What is expected:
According to the blog entries on the Coin Op books and film soundtracks, which instrument did Art Farmer's twin brother play?

Text shown:
== Segment start ==

2017 May 17 • Wednesday

Some good news for a change: two new books from Coin Op!

These are the two latest installments in their 45 rpm series, each book the size that a 45 single would be. There's a special box to house them all.

The first one is about musical twins, quite a few new to me.

There are 29 such in here, including Robin and Maurice Gibb, Nels and Alex Cline and Kim and Kelley Deal.

I didn't know that Art Farmer had a twin brother! (Who played bass!)

The second one is something of a tour de fource, presumably made in a burst of inspiration following the death of Chuck Berry.

It takes as its launching point the mortifying scene from the movie Back to the Future in which the white teenage hero is revealed to be the creator of Chuck Berry's music.

The book is a wild revenge fantasy that involves Sun Ra, Ike Turner, Henry Ford and even a nod, I think, to the murder of Leon Trotsky.

It's always a treat when new work from the Hoeys arrives in the mail.


2017 May 15 • Monday

Charles Fox is mostly the composer of our 465th Soundtrack of the Week but producer Bob Crewe was, according to the liner notes, sufficiently involved to earn his co-composer credit. The movie and music are special and perhaps even a unique blend of varied elements. We're talking about Barbarella.

First there's the theme song, a proto-disco Vegas lounge jazzy bossa nova thing which rhymes "Barbarella" with "psychedella". Like the movie itself, it balances camp, cheese, beauty, talent and creativity.

For the rest of the score, which was Fox's first, there's a kaleidoscope of different moods and grooves, including other songs such as "Love Love Love Drags Me Down", "I Love All the Love in You" (featuring the harmonica!) and, finally, "An Angel Is Love" (sung by producer/co-composer Bob Crewe).

The electric guitar is a prominent voice throughout the score, often fuzzed out or overdriven but almost always doing something important.

Horns, strings and percussion are also present and arranged to create and sustain various sonic atmospheres of emotion and action.

The names of the cues alone suggest the range of the film's scoring needs: "Spaceship Out of Control", "Ski Ride", "The Labyrinth", "The Pill", "The Sex Machine", "The Chamber of Dreams" and so on.

It's a great score and wonderful to have on CD. Fans of late '60s Morricone, particularly the more buoyant and light-hearted verging on sappy stuff, as well as Euro spy music, should love this.

I'm thrilled to have mine, particularly since Mr. Fox autographed it!


2017 May 08 • Monday

The 464th Soundtrack of the Week reminded me how much I love West Coast jazz. It's Leith Stevens's music for the 1950s crime movie Private Hell 36.

== Segment end ==

Supplied material:
== Segment start ==

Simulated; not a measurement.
{"formula": "K3PbPu3S8", "space_group": "R-3m", "property": "band gap", "method": {"name": "HSE06, without phonons or spin–orbit coupling", "program": "dft", "known_error": "We have no test on such magnets, and in our tests on four magnetic dioxides of actinides HSE06 missed the measured gap by 0.3 eV on average."}, "notes": ["The least direct gap is taken within one spin.", "Spin–orbit coupling, which is left out, may narrow or close this gap.", "In our tests on 186 insulators with lead, it took 0.3 eV off the gap in the median, and up to 1.4.", "HSE06's band edges were sought on its k-mesh, at points where the ground state's bands lie at or near their edges, and where its own levels pointed to a narrower gap. So a place that symmetry doesn't fix is usually taken from those bands, and is only rough.", "HSE06 with spin–orbit coupling isn't set up here for magnets.", "Coordinates of k are in the reciprocal axes of the conventional cell.", "The remaining notes are on the crystal's structure and ground state.", "A partly filled 5f shell has several states in r²SCAN, and a calculation can end in one that is up to 0.1 eV per atom above the lowest, with another gap and another ranking of the magnetic orders.", "r²SCAN puts the filled 5f levels of plutonium too high and the empty ones too low, which can close a gap, and then makes its magnetic order unreliable.", "r²SCAN+rVV10 can give a metal moments that are too large, or that the real one lacks, and can choose the wrong order."], "caution": "Some of these results are doubtful; see the notes after them.", "values": {"band_gap_eV": 0.57, "gap_type": "indirect, but nearly direct", "valence_top_at": "zone-boundary point k = (0, 0.5, 1)", "conduction_bottom_at": "near k = (0.5, 0, 0)", "least_direct_gap_eV": 0.58, "least_direct_gap_at": "zone-boundary point k = (0, 0.5, 1)", "band_gap_with_spin_orbit_eV": null}, "structure": {"cell": {"a": 8.201, "c": 21.528}, "sites": [["K", "9d", 0.5, 0, 0.5], ["Pb", "3a", 0, 0, 0], ["Pu", "9e", 0.5, 0, 0], ["S", "6c", 0, 0, 0.2655], ["S", "18h", 0.1549, 0.8451, 0.5985]], "relaxed_in": "r²SCAN+rVV10", "starting_structure": "a calculated one from the Alexandria database"}, "ground_state": {"method": "r²SCAN+rVV10", "program": "dft", "energy_above_hull_meV_per_atom": 44, "band_gap_eV": 0.0, "band_gap_with_spin_orbit_eV": 0.0, "magnetic_order": "ferrimagnetic", "kind_of_order_is_decided_in_this_method": false}, "notes_on_the_results": {"notes": ["At their nearest, the two edges' k-points lie 0.29 Å⁻¹ apart.", "Both edges belong to the majority spin.", "HSE06's state is the lower of two that were found with the d or f orbitals filled differently, by 6 meV per atom.", "The structure was relaxed as a metal's, since r²SCAN+rVV10 leaves it no gap.", "The remaining notes are on the crystal's structure and ground state.", "The ground state's moments on plutonium are the spins alone, without the orbital moments that spin–orbit coupling brings. The real moments on plutonium, and their order, may be quite different, or they may vanish.", "The magnetic order is undecided, since the lowest states are too close to rank with confidence.", "In its magnetic order, a distortion shifts atoms by up to 0.01 Å, which is averaged out in the structure that is given."]}, "run_times": {"this_property": ["HSE06 single point with band energies, 3 runs (15 atoms, 48 k-points, spin-polarised): from 9.8 min (bands at 4 k-points) to 70 min (bands at 8 k-points) on 32 vCPUs (Intel Xeon), summing to 2.2 h.", "PBEsol+U single point, 2 runs (15 atoms, 9 k-points, spin-polarised): 20 to 39 s each on 4 vCPUs (Intel Xeon).", "PBEsol+U search for the lowest filling of the orbitals (15 atoms, 9 k-points, spin-polarised, light settings): 2.6 min on 4 vCPUs (Intel Xeon).", "Together these used 70 vCPU-hours."]}}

== Segment end ==

Output of the task:
Bass.